The anatomy of a brand statement

Your brand identity is the face of your brand. It includes your name, logo, tagline or motto, advertising, marketing materials, signage, and every other way that you express your brand in your business and in your marketplace.

Your brand statement guides your brand identity. It describes the people your brand must relate to, the attributes it must highlight, and the promise and character it must convey. To write a brand statement that guides your branding strategy, use this format:

[Your name] promises [your target market] that they can count on us for [your unique attribute or benefit] delivered with [information about the character, voice, and mood you convey].

Grading your statement

Before accepting your brand statement as the one that will guide your branding strategy, see if you can answer “yes” to these three questions:

  • Does the statement illuminate your difference? Does it make it clear how you differ from other solutions in your business arena?
  • Is the statement customer-centric? Does it clarify what valuable benefit or value you provide and promise to others rather than what you aspire for yourself?
  • Can you project the statement with a unified voice across all markets and media? And can you fulfill its promise through every contact with your business and as part of the overall customer experience with your brand?

Putting your brand statement to the test

After you commit to your brand statement, test it internally within your business and with key customer or prospective customer groups.

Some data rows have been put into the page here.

ML-r2SCAN meta-GGA gives AuGa2SiV12 (Pmmm, No. 47) a states at the Fermi level of 1.12 per eV per atom.
ML-r2SCAN meta-GGA gives AlNiY (Cmcm, No. 63) a colour CIELAB (L*) of 77.6.
ML-r2SCAN meta-GGA predicts that B7BaNbV5 (R-3m, No. 166) has a unscreened plasma energy of free electrons of 2.85 eV.
ML-r²SCAN+rVV10 gives Ca3N2 (calcium nitride) (P-3m1, No. 164) a hole mass (in the ab plane) of 2.30 m_e.
ML-r²SCANh gives Ag23BInP7S32 (P1, No. 1) a density of 4.74 g/cm³.
ML-r²SCAN+rVV10 gives AgSe3Br (Pmna) (at 300 K) a median lifetime (heat carriers) of 8.6 ps.
ML-r2SCAN meta-GGA gives AlNb3Sc2Si5Tm2 (R3m, No. 160) (remark: 4f moments left out) a magnetic moment of 0.000 μB per atom.
ML-r2SCAN meta-GGA gives Pd6TaV (P4/mmm, No. 123) an absorption of a small sphere in water (400 to 700 nm) of 8.02 μm²/μm³.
Estimates, from a fitted model

# ML-estimated elastic constant C12 [GPa]; ML-estimated highest Γ-point phonon frequency [cm⁻¹]
Ni2Si0.15Ge0.85O4 140 810
Nb2Mn3MgO9 120 780
YB5.13Hg0.57 (Pm-3m) 39 1100
Si3BN5 150 1300
Ag0.99Au0.01 90 170
Nd5PO10 100 840
Fe0.8487Tm0.0943O 120 630
Be0.9Al0.1 17 780
Al0.64Ge0.16Co6.32W0.88 170 320
Co0.69Mn0.31 150 300
LiBrO3 19 820
Mg(BrO3)2 18 900
TiGd (No. 229) 38 170
OGe 45 570
GeN 77 770
Ce4Yb3TeO10 73 540
PbMg0.4Nb0.6O3 78 810
Au0.11Ag0.89 90 170
Sn1.03Te0.4O0.6 41 390
Ta0.3Nb0.7C0.99 130 610
FeLi 39 380
K2SeBr5.1Cl0.9 12 260
LuSrVO4 100 680
Pt0.88Rh0.12 230 200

# Predictions of a model fitted to DFT for known or invented materials

[ML-r2SCAN+rVV10] SrCdMgP2 (#36), at 300 K: frequency below which phonons contribute 50% of κL = 43 1/cm
[ML-r²SCAN] LaMgPO (#166), at 300 K: frequency below which phonons contribute 50% of κL = 57 1/cm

# A fitted model's guesses for known or invented materials

ML-r2SCAN run on MgPd contact on AlGaN₂(0001̄) finished: interfacial energy = 1.77 J/m2
ML-r2SCAN run on MgGa₂ contact on SiGe(110) finished: interfacial energy = 0.69 J/m2
ML-r2SCAN run on TiAl contact on GaN(101̄0) finished: interfacial energy = -0.27 J/m2
ML-r2SCAN run on WP2 on Si(001) finished: interfacial energy = 1.41 J/m2
ML-r2SCAN run on V2C on ZnS(110) finished: interfacial energy = 1.36 J/m2
ML-r2SCAN run on Gd₃Si₅ contact on InAlAs₂(110) finished: interfacial energy = -0.03 J/m2
ML-r2SCAN run on YZn contact on GaN(101̄0) finished: interfacial energy = -0.51 J/m2
ML-r2SCAN run on ErPt₂ contact on O-terminated diamond(100) finished: interfacial energy = -3.45 J/m2
ML-r2SCAN run on NbPt₂ contact on N-terminated diamond(110) finished: interfacial energy = 5.07 J/m2
ML-r2SCAN run on WSi₂ contact on InGaAs₂(001) finished: interfacial energy = 1.97 J/m2
ML-r2SCAN run on Ca₂In contact on InAs(100) finished: interfacial energy = -1.26 J/m2
ML-r2SCAN run on WN contact on Si(111) finished: interfacial energy = -1.69 J/m2
ML-r2SCAN run on Mg₂Cu contact on 6H-SiC(0001) finished: interfacial energy = 1.47 J/m2
ML-r2SCAN run on TaSi2 on diamond(111) finished: interfacial energy = 3.62 J/m2
ML-r2SCAN run on NbB₂ contact on diamond(100) finished: interfacial energy = 4.27 J/m2
ML-r2SCAN run on Tm contact on AlGaAs₂(110) finished: interfacial energy = -2.83 J/m2
ML-r2SCAN run on Nb contact on ZnSe(001) finished: interfacial energy = 0.27 J/m2
ML-r2SCAN run on NiB contact on AlGaAs₂(110) finished: interfacial energy = 0.96 J/m2
ML-r2SCAN run on CuAl contact on 4H-SiC(0001̄) finished: interfacial energy = 1.97 J/m2
ML-r2SCAN run on Pd2Si on InGaAs2(110) finished: interfacial energy = 0.85 J/m2
ML-r2SCAN run on LaGa2 on SiGe(001) finished: interfacial energy = 0.37 J/m2
ML-r2SCAN run on V₃Rh contact on CdTe(001) finished: interfacial energy = 1.29 J/m2
ML-r2SCAN run on Ti₅Si₃ contact on ZnO(0001̄) finished: interfacial energy = -2.13 J/m2
ML-r2SCAN run on Ta on c-BN(001) finished: interfacial energy = 3.10 J/m2
ML-r2SCAN run on VN contact on CdS(101̄0) finished: interfacial energy = 0.56 J/m2
ML-r2SCAN run on Au5Sn on AlP(001) finished: interfacial energy = 0.37 J/m2
ML-r2SCAN run on Ta₂Ni contact on AlP(001) finished: interfacial energy = 0.78 J/m2
ML-r2SCAN run on Ta₂Co contact on ZnO(0001̄) finished: interfacial energy = -1.92 J/m2
ML-r2SCAN run on ErSb on InGaAs2(001) finished: interfacial energy = 0.05 J/m2
ML-r2SCAN run on Hf₅Sn₃ contact on AlGaN₂(0001) finished: interfacial energy = 0.39 J/m2
ML-r2SCAN run on Zr₅Ge₃ contact on AlGaAs₂(001) finished: interfacial energy = 0.23 J/m2
ML-r2SCAN run on LaSi contact on CdS(0001̄) finished: interfacial energy = -2.00 J/m2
C₁₂H₁₄CuSe₃P₂ (P1̄, #2) was studied in ML-r2SCAN+rVV10, where its energy of the next conduction band above the lowest one equals 0.6 eV.
Within ML-DFT-r2SCAN, NbMoCu4 (F-43m) is found to have a reflectivity at 633 nm of 61 %.
Na₃Hg₂MnCl₉ (P3̄m1, #164) was studied in ML-HSE06+D3, where its saturation magnetic polarisation Js equals 0.01 T.
Within ML-r2SCAN+rVV10, Ti2Co3Cu3S8 (P-1) is found to have a FM stabilisation energy against the most favourable competing order of -50 meV per magnetic atom.
OsS₂Cl₁₂ (P1̄, #2) was studied in ML-r2SCAN+rVV10, where its ΘCW equals -13 K.
YMg₉Sc₃Pt₂ (P3̄1m, #162) was studied in ML-DFT-r2SCAN, where its energy width ΔE of the hyperbolic window equals 0.00 eV.
Nb₃AlAs₃P (Cm, #8) was studied in ML-DFT-r2SCAN, where its ratio of absorption cross-section to particle volume for a small sphere suspended in water at wavelengths of 700 to 1350 nm equals 3.8 μm²/μm³.
Within ML-DFT-r2SCAN, Rb2AgTaSe4 (Fddd) is found to have an electronic band gap at the r2SCAN level without SOC of 2.4 eV.
Within ML-DFT-r2SCAN, CaTaNbAs₂O₁₁ (C2/c, #15) is found to have a highest LO phonon frequency at Γ of 939 cm⁻¹.
Within ML-DFT-r2SCAN, Co₅Ru₃ (Cmmm, #65) is found to have a F_vib(298 K) of -10 meV/atom.
CaMgZnC₂O₆F₂ (P1̄, #2) was studied in ML-DFT-r2SCAN, where its hole DOS mass mdh equals 12 m_e.
Within ML-DFT-r2SCAN, Y₂Ag₉Ga (P4/mmm, #123) is found to have a N(EF) of 0.37 per eV per atom.
Within ML-DFT-r2SCAN, Li3Sc3ZrSe8 (R-3m) is found to have a m*_DOS (electrons) of 1.0 m_e.
SrGe₃ (I4/mmm, #139) was studied in ML-DFT-r2SCAN, where its F_vib(50 K) equals 21 meV/atom.
Within ML-DFT-r2SCAN, ScRu₄Ga₃ (I4/mmm, #139) is found to have an imaginary part of the dielectric constant due to interband transitions at 1.5 eV of 11.
Within ML-DFT-r2SCAN, Zr₂O₃S (P4/nmm, #129) is found to have a hole polaron binding energy of 95 meV.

Estimates, from a fitted model

Table. ML-estimated E_g [eV].
Fe(TaO3)3: 2.54
ZnCd3Te2Br4: 2.60
In0.8Fe0.2Te0.99: 0.62
Sr3MgCd2As4: 1.13
Rb2SnI5.2Cl0.8: 1.39
ordered Al0.5Ga0.5Br2: 4.35
PrHoHBrO2: 4.34
Li2Sn0.75Ti0.25TeO6 (#34): 3.82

In personal meetings and focus-group sessions, confirm that the brand statement you’ve crafted resonates with your target market audience by learning the answers to these questions:

  • Is the promise you make consistent with the beliefs people currently hold about you? Or if you’re branding a new business or product, is the promise one in which you realistically believe you can develop trust?
    • Is the promise one you can live up to through every form of marketplace encounter?
    • Is the promise easy to understand? If one customer were to explain it to another, do you believe they would be able to express it clearly?
  • Are the unique attributes or benefits highlighted in your brand statement truly meaningful to customers?
  • Is the character that you’ve summarized in your brand statement consistent with the character that others believe you exude?
  • If you uncover slight differences between the promise, benefits, and character defined in your brand identity statement and the attributes others believe to be true about your business, are you clear about what adjustments would align the two mind-sets?

tip.eps If your brand will serve a concise, easy-to-reach, and relatively small market, you can test your brand statement on your own, using the research advice presented in Chapter 4. For brands that serve larger markets or face major competition from established and recognized brands, invest in professional assistance to test your statement before putting it to work as you name your brand, design its logo and tagline, and create the marketing materials and brand experience that will present it day in and day out in your market.